PR is not dishonest. Not quite. In fact, the reason the best PR firms are so effective is precisely that they aren’t dishonest. They give reporters genuinely valuable information. A good PR firm won’t bug reporters just because the client tells them to; they’ve worked hard to build their credibility with reporters, and they don’t want to destroy it by feeding them mere propaganda.
If anyone is dishonest, it’s the reporters. The main reason PR firms exist is that reporters are lazy. Or, to put it more nicely, overworked. Really they ought to be out there digging up stories for themselves. But it's so tempting to sit in their offices and let PR firms bring the stories to them. After all, they know good PR firms won’t lie to them.
A good flatterer doesn’t lie, but tells his victim selective truths (what a nice color your eyes are). Good PR firms use the same strategy: they give reporters stories that are true, but whose truth favors their clients.
For example, our PR firm often pitched stories about how the Web let small merchants compete with big ones. This was perfectly true. But the reason reporters ended up writing stories about this particular truth, rather than some other one, was that small merchants were our target market, and we were paying the piper.

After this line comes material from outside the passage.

{"compound": "wurtzite gallium(III) nitride", "space_group": "No. 186", "system": "Fe on the Ga site adjacent to an interstitial H atom (Fe_Ga–Hᵢ), charge +1, spin 5/2, about C3v symmetry, nucleus: N with 1 Fe at 1.91 Å and 3 Ga at 1.95 to 1.99 Å, 1.91 Å from the atom with the most spin, mean of 3 alike", "method": "PBEsol on HSE06 geometries", "isotropic hyperfine parameter A_iso of ¹⁴N [MHz]": 3.11, "¹⁴N dipolar HFCC A_dip (A∥ = A_iso + 2A_dip) [MHz]": 0.76, "¹⁴N NQCC [MHz]": -0.87, "atomic spin population (Voronoi partitioning) [electrons]": 0.238}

It’s a terrific article, full of uncomfortable insights (and often bringing up echoes of what Nick Davies found when researching his book, Flat Earth News). The peg for the piece was a spate of stories on the theme “The suits are back”. The general tenor of the meme was that it was no longer tech-chic to wear jeans and tee-shirts. (which of course is baloney.) Paul Graham did some detective work based on spotting common phrases in the various ‘suit’ stories and found that they all led back to the original client — an outfitter chain called The Men’s Wearhouse.